Rotatable Antenna-Enabled Mobile Edge Computing
This work addresses latency-critical users in mobile edge computing, but it is incremental as it applies existing optimization techniques to a new antenna technology.
The paper tackles the challenge of enhancing communication reliability and computation efficiency in mobile edge computing (MEC) to support low-latency services, by proposing a rotatable antenna-enabled system that jointly optimizes resource allocation, beamforming, and antenna angles, resulting in significantly reduced maximum computation latency compared to conventional methods.

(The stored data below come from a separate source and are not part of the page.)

Approximate values from a learned model for real and hypothetical materials (not simulated directly).

## thallium monosulfide (I4/mcm, tetragonal), (101)-oriented surface, from the bulk band edges
ML-HSE results
ionization potential: 4.82 eV

## GaTaO4 (C2/m), (100) surface, from the bulk band edges
ML-r²SCAN results
ionization potential: 8.42 eV

## YSbO4 (I41/a, tetragonal), (110)-oriented surface, from the bulk band edges
ML-r²SCAN results
ionization potential: 7.10 eV

## TlPa3O8 (P63/mmc, hexagonal), (11-20)-oriented surface, from the bulk band edges
ML-r²SCAN results
ionization potential: 5.46 eV

## Mg2SnSe4 (I-42m, tetragonal), (100)-oriented surface, from the bulk band edges
ML-r2SCAN+rVV10 results
ionization potential: 6.97 eV

## Sr6YGa(BO3)6 (P-1, triclinic), (3-10)-oriented surface, from the bulk band edges
ML-HSE results
ionization potential: 6.98 eV

## Ba3Sr3As2P4 (P-62m), (0001) surface, from the bulk band edges
ML-HSE results
ionization potential: 2.29 eV

## ordered Cd0.5Zn0.5Se (Pmn21, orthorhombic), (100)-oriented surface, from the bulk band edges
ML-HSE results
ionization potential: 6.15 eV

## Y2AlSiO5N (C2), (150) surface, from the bulk band edges
ML-HSE results
ionization potential: 6.68 eV

## aluminum arsenide (P63mc, hexagonal), (21-30)-oriented surface, from the bulk band edges
ML-r2SCAN+rVV10 results
ionization potential: 5.56 eV

## Sc2CrO6 (C2/c), (11-2) surface, from the bulk band edges
ML-r²SCAN results
ionization potential: 7.60 eV

## Al3In2Si8As5 (I-42m, tetragonal), (001)-oriented surface, from the bulk band edges
ML-HSE results
ionization potential: 4.89 eV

Output of a DFT surrogate (not calculations).

Compound  Space group  Case  Theory  Formation enthalpy [eV]
SrNiPdO₃  C2/m  neutral Ni vacancy (V(Ni)), Ni-rich chemical potentials  ML-r2SCAN  1.95
α-Mn-type Ti₅Re₂₄  -  neutral Re vacancy (V(Re)), Re-rich chemical potentials  ML-r2SCAN  1.97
# Neural-network predictions for known or invented materials (not first-principles results)

Compound; Space group; System; Method; Remark; Result
NiSi2(111)/1L SnSe contact; -; -; ML-r²SCAN+rVV10; -; unrelaxed work of separation W_sep 1.0 J m-2
MgV3(MoO4)6; R3; -; ML-r²SCAN+U; -; compression modulus 46 GPa
Hg0.625Mg0.375Se/In0.0625Al0.75Ga0.1875As on GaAs0.9375Sb0.0625(001); -; -; ML-HSE06 + SOC; this method failed a lab check; conduction band discontinuity ΔE_c (positive if higher in In0.0625Al0.75Ga0.1875As) 1.2 eV
Y3NiSb3; C2/m; -; ML-r2SCAN; -; compression modulus 75 GPa
cubic BAs(111)A covered by tetragonal TiAl(001), lattice match 2; -; -; ML-r²SCAN+rVV10; this method failed a lab check; work of separation 4.1 J m-2
Mn13Ge2; P-3m1; migration of the Ge interstitial, path: the easiest; ML-r²SCAN on a learned potential's paths; -; diffusion energy barrier 0.7 eV
YPdAs; Pnma; (001)-oriented surface; ML-r2SCAN; -; specific surface energy 1.3 J m-2
SbGe5; Cmc2_1; -; ML-r²SCAN+rVV10; -; shear modulus G 34 GPa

{"compound": "TaNi2 on InP(001)", "method": "ML-r2SCAN with HSE06 band edges", "remark": "this method failed a lab check", "n-type Schottky barrier height [eV]": 0.4}
{"compound": "AlSi₂AgPt₁₂ (100) surface", "space_group": "Pmm2", "method": "ML-r2SCAN", "WF [eV]": 5.2}
{"compound": "bilayer LaBr2", "method": "ML-r2SCAN+rVV10", "remark": "this method failed a lab check", "work of separation [J/m²]": 0.20}
{"compound": "gallium phosphide (111)B/GeAsSe(001) heterojunction", "method": "ML-r2SCAN+rVV10 with HSE06 band edges", "valence band lineup (GaP measured from GeAsSe) [eV]": 1.3}
{"compound": "Zn₂AsI", "space_group": "I4̄2d", "method": "ML-r2SCAN+rVV10", "E_form [eV/atom]": -0.4}
{"compound": "monolayer SnO on Mg(10-10)", "method": "ML-r2SCAN+rVV10 with HSE06 band edges", "remark": "this method failed a lab check", "n-type Schottky barrier height [eV]": 1.5}
{"compound": "PdAu₂Pb₂", "space_group": "C2/c", "method": "ML-r2SCAN", "estimated band-gap energy [eV]": 0.0}
{"compound": "BaCa₁₃Zr₂Cr₆O₂₇", "space_group": "Cmmm", "method": "ML-r2SCAN", "electronic part of the relative permittivity (εel)": 4.3}
{"compound": "amorphous N57Hf25Zn18 oxide", "method": "ML-r2SCAN+rVV10", "remark": "a learned potential made the glass", "formation energy per atom (E_form) [eV/atom]": -2.0}
{"compound": "gold(I) iodide (001)/aluminum arsenide (110) heterojunction", "method": "ML-r2SCAN+rVV10 with HSE06 band edges", "valence band lineup (AuI measured from AlAs) [eV]": 0.5}
{"compound": "Na2SrHgF8", "space_group": "Pbcn", "method": "ML-r2SCAN", "hole eff. mass [m0]": 15}
{"compound": "ZnWO4", "space_group": "P2/c", "system": "F on O's site", "method": "ML-HSE06", "remark": "further charges may be stable", "donor level (+/0) above Ev [eV]": 3.8}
Estimates, from a fitted model

Columns: ML-estimated band gap [electron volts]; ML-estimated room-temperature thermal conductivity [W m⁻¹ K⁻¹]; ML-estimated high-frequency dielectric constant
Al0.51In1.49Se3 is 2.12 0.79 6.3
Cd0.8In2.1Ag0.1Se3.85S0.15 is 1.56 1.5 6.7
Ba0.9Ca0.1ZrS3 is 1.85 1.3 7.7
Sr2ZnSeS6 is 2.42 1.1 5.6
Sr3Tb2O5H2 [I4/mmm] is 3.83 2.2 4.06
InHg4AsI5 is 1.93 0.31 6.7
EuGd3O6 [R-3] is 3.87 3.7 3.88
Sm3SbTe3 is 0.57 1.2 11.8
CrB2Sr6O12 is 2.50 1.7 3.37
Li0.02Ni0.98Se is 0.21 9 15.9
Ta2SrP2O11 is 4.05 2.5 3.41
GaNaSi3O8 is 6.76 2.4 2.39
Cd0.02Ga0.8Sb0.98Te0.2 is 0.62 3.7 15.8
Cs2PtS2 is 1.91 1.3 5.1
BiLa2O3F3 is 3.79 1.7 3.97
AgYSrS3 [Cmcm] is 2.75 1.4 5.8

Formula & Symmetry & Theory & Single-crystal elastic constant C12 [GPa] \\
\hline
Nb5Fe & Cmmm & ML-r²SCAN & 132 \\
compound & space group & theory & result \\
\hline
monoclinic MgMnO$_{7}$P$_{2}$ & #5 & ML-r2SCAN+U & bulk modulus 129 GPa \\
HfTi$_{6}$P$_{7}$IrPt$_{3}$ & #147 & ML-hybrid DFT (HSE06) & estimated band gap 0.00 eV \\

## BaTaInGa4Ir3 [P4mm, #99]
ML-r2SCAN meta-GGA results
imaginary part of the dielectric constant due to interband transitions at 0.75 eV: 32.7

## La2AuGa10 [I4/mmm, #139]
ML-r2SCAN meta-GGA results
imaginary part of the dielectric constant due to interband transitions at 0.75 eV: 55

## Sc2NiZn [Fm-3m, #225]
ML-r2SCAN meta-GGA results
imaginary part of the dielectric constant due to interband transitions at 0.75 eV: 24.7

## Sc4Si3Ga [P21/m, #11]
ML-r2SCAN meta-GGA results
imaginary part of the dielectric constant due to interband transitions at 0.75 eV: 27.8

## Nb2RhNi [P4/mmm]
ML-r2SCAN meta-GGA results
imaginary part of the dielectric constant due to interband transitions at 0.75 eV: 39.4

## Ba2NiReO6 [Fm-3m]
ML-r2SCAN+U results
imaginary part of the dielectric constant due to interband transitions at 0.75 eV: 0.238

## Sc3Mg4Ga [Immm]
ML-r2SCAN meta-GGA results
imaginary part of the dielectric constant due to interband transitions at 0.75 eV: 44.3

## Hf3TaGa2 [Fmm2]
ML-r2SCAN meta-GGA results
imaginary part of the dielectric constant due to interband transitions at 0.75 eV: 35.5

## Y4Sb3Te [P63/mmc, #194]
ML-r2SCAN+rVV10 results
imaginary part of the dielectric constant due to interband transitions at 0.75 eV: 11.1

## AuTaS3 [Cmcm]
ML-r2SCAN meta-GGA results
imaginary part of the dielectric constant due to interband transitions at 0.75 eV: 3.35

## Ru2ZrSc [Pm, #6]
ML-r2SCAN meta-GGA results
imaginary part of the dielectric constant due to interband transitions at 0.75 eV: 27.6

## Y2RuLu [P42/m, #84]
ML-r2SCAN meta-GGA results
imaginary part of the dielectric constant due to interband transitions at 0.75 eV: 43.4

# Learned estimates of DFT results for real and hypothetical materials (not first-principles results)

(H3O)Al(H5O2)F5·2H2O (space group Pc, #7) by ML-HSE => estimated band-gap energy 8.5 eV
Be3TaO6 (space group R-3, #148) by ML-HSE => estimated band-gap energy 0.0 eV
NaSc3Ti8 (space group P-31m) by ML-HSE => estimated band-gap energy 0.0 eV
Mg2CdTeSe2 (space group Cmc2_1, #36) by ML-HSE => estimated band-gap energy 2.8 eV
CdMgFe4O7 (space group Cc, #9) by ML-HSE => estimated band-gap energy 1.5 eV
C8H20I4Ir2O2Pb (space group C2/c) by ML-HSE => estimated band-gap energy 2.7 eV
NaPr3Ge4O13 (space group P-1, #2) by ML-HSE (remark: 4f levels left out) => estimated band-gap energy 5.3 eV
In2Cu2MnCl6 (space group C2/m, #12) by ML-HSE => estimated band-gap energy 2.8 eV
CaV2SnBr7F6 (space group P1, #1) by ML-HSE06+D3 => estimated band-gap energy 1.7 eV
Cd2CoScPO3 (space group P4/nmm, #129) by ML-HSE => estimated band-gap energy 0.0 eV
BTaO4 (space group Pnma, #62) by ML-DD-r2SCANH with spin-orbit coupling => estimated band-gap energy 5.9 eV
Rb2LiCl3 (space group Pnma, #62) by ML-PBE0 => estimated band-gap energy 7.0 eV
Sc6Nb2C7 (space group Fm-3m, #225) by ML-HSE => estimated band-gap energy 0.0 eV
Sr2Au3SnAs4 (space group P-4m2, #115) by ML-HSE => estimated band-gap energy 0.0 eV
Ni3CoFeRuO8 (space group R3m) by ML-HSE => estimated band-gap energy 1.5 eV
SbRhPd (space group I4mm, #107) by ML-HSE => estimated band-gap energy 0.0 eV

# Properties predicted by machine learning for materials that may not exist

Formula & Symmetry & Method & Strongest infrared line [cm-1] \\
\hline
AgGaSiS4 & I-4 & ML-r²SCAN+rVV10 and r²SCAN & 493 \\
AcAuS2 & Pnma & ML-r2SCAN meta-GGA & 209 \\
ML-r²SCAN and HSE06 gives CrVSiO5 [C2/c] a static relative permittivity of 11.4. ML-r²SCAN, with HSE06's ε∞ gives NiNbVO6 [C2/m] a static relative permittivity of 25.7.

{"formula": "ReSi on a GaSb (100) substrate", "xc": "ML-r2SCAN", "interface energy [J/m²]": 1.52}
{"formula": "Ag on a GaN (000-1) substrate", "xc": "ML-r2SCAN", "interface energy [J/m²]": 1.67}
{"formula": "Be5Au on BP(001)", "xc": "ML-r2SCAN", "interface energy [J/m²]": 1.21}
{"formula": "V3Si on GaSb(001)", "xc": "ML-r2SCAN", "interface energy [J/m²]": 1.18}
{"formula": "WGe2 on a Si (100) substrate, with segregated Y", "xc": "ML-r2SCAN", "interface energy [J/m²]": 0.72}
{"formula": "MgAg on a Si (100) substrate, with segregated H", "xc": "ML-r2SCAN", "interface energy [J/m²]": 0.83}
{"formula": "PdSb2 on an InP (110) substrate", "xc": "ML-r2SCAN", "interface energy [J/m²]": 0.82}
{"formula": "Ti2Pd3 on SiGe(001)", "xc": "ML-r2SCAN", "interface energy [J/m²]": 0.12}
{"formula": "MgRh on a Si (110) substrate", "xc": "ML-r2SCAN", "interface energy [J/m²]": -0.97}
{"formula": "RhIn on a CdZnTe2 (001) substrate", "xc": "ML-r2SCAN", "interface energy [J/m²]": 0.76}
{"formula": "AuGa2 on AlGaN2(10-10)", "xc": "ML-r2SCAN", "interface energy [J/m²]": 1.37}
{"formula": "Lu on a H-terminated diamond (111) substrate", "xc": "ML-r2SCAN", "interface energy [J/m²]": 0.15}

{"compound": "two-layer VIrTe₄ slab", "method": "ML-r²SCAN+rVV10", "remark": "this method failed a lab check", "ideal work of separation [J m⁻²]": 0.413}
{"compound": "NaSc₄N₃", "space_group": "R-3m", "method": "ML-r²SCAN", "remark": "without LO-TO splitting", "highest optical phonon frequency at Γ [cm^-1]": 552}
{"compound": "AcGdO₂ (10-14)", "space_group": "R-3m", "method": "an ML model of the study of adsorption in HSE06 (starting from r²SCAN's structures)", "HSE06 adsorption energy of OH [eV]": -2.06}
{"compound": "Li₂CuCl₃ (101)", "space_group": "Imm2", "method": "ML-r²SCAN", "surface energy per unit area [J m⁻²]": 0.23}
{"compound": "Al(111) deposited on N-terminated Ta₂N(0001)", "method": "ML-r²SCAN+rVV10", "remark": "this method failed a lab check", "work of separation W_sep [J m⁻²]": 2.17}
{"compound": "InBeCd₄O₄(BO₃)₂", "space_group": "Pnma", "method": "ML-r²SCAN", "bulk elastic modulus [GPa]": 137}
{"compound": "TlBO₂", "space_group": "Cc", "system": "As_O", "method": "an ML model of the study of a defect (r²SCAN, against HSE06's band edges, with one trapped carrier's self-interaction removed)", "remark": "further charges may be stable", "defect formation energy for a midgap Fermi level, minimized over the allowed atomic chemical potentials [eV]": 2.69}
{"compound": "Si₅O₄N₄", "space_group": "Pmc2₁", "method": "ML-HSE06", "estimated energy band gap [eV]": 6.45}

Estimates, from a fitted model

Each compound, then its ML-estimated static relative permittivity
Ca₀.₀₅Al₃Pb₄.₉₅F₁₉: 24.4
Ca₀.₁₆Sr₀.₈₄MnO₃: 46.6
La₄BiNO₁₀: 20.1
Dy₀.₆Nd₀.₄TiNbO₆: 27.5
Sr₄NdB₃O₁₀: 11.0
Cu2O6SbSm: 13.7
CaDy₂CoO₅ (No. 62): 18.9
BiCrO₀.₁₅S₂.₈₅ (No. 62): 40.5
CrBiAgMoO8: 24.2
LaGdO₃: 28.3
Ca₂CrSbO₆: 15.3
YNbTiO6: 25.2
AgAuO2: 10.2
Sr₂Cu(ClS)₂: 11.0
Li₂SiNiO₄: 7.0
DyTiPS6: 15.8
Ba3Ni2O6: 15.0
Sc₂CF₂: 16.4
CuTi₀.₁₇Ge₁.₈₃Se₄: 13.3
Fm-3m Na0.8Li0.2Br: 7.3
RbTa₀.₁Nb₀.₉O₃: 64
BrF: 4.59
PrGeO₃: 16.1
Nd₃HfTi₃Nb₃O₂₀: 33.9
Rb₃TaCl₈O₂₄: 5.9
K₃Na₂CsTeO₆ (No. 9): 8.9
Sc₁.₈Tb₀.₂Se₃: 21.1
Sn₀.₁₆Ba₁.₈₄YNbCe₀.₀₁₆O₆.₀₃₂: 46.1
B2KNbO6: 11.5
BeAlSnO₄(OH): 9.3
R-3c La0.98Eu0.02AlO3: 25.3
S4N3: 5.8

In the evolving landscape of mobile edge computing (MEC), enhancing communication reliability and computation efficiency to support increasingly stringent low-latency services remains a fundamental challenge. Rotatable antenna (RA) is a promising technology that introduces new spatial degrees of freedom (DoFs) to tackle this challenge. In this letter, we investigate an RA-enabled MEC system where antenna boresight directions can be independently adjusted to proactively improve wireless channel conditions for latency-critical users. We aim to minimize the maximum computation latency by jointly optimizing the MEC server computing resource allocation, receive beamforming, and the deflection angles of all RAs. To address the resulting non-convex problem, we develop an efficient alternating optimization (AO) framework. Specifically, the optimal edge computing resource allocation is derived based on the Karush-Kuhn-Tucker (KKT) conditions. Given the computing resources, the receive beamforming is optimized using semidefinite relaxation (SDR) combined with a bisection search. Furthermore, the RA deflection angles are optimized via fractional programming (FP) and successive convex approximation (SCA). Simulation results verify that the proposed RA-enabled MEC scheme significantly reduces the maximum computation latency compared with conventional benchmark methods.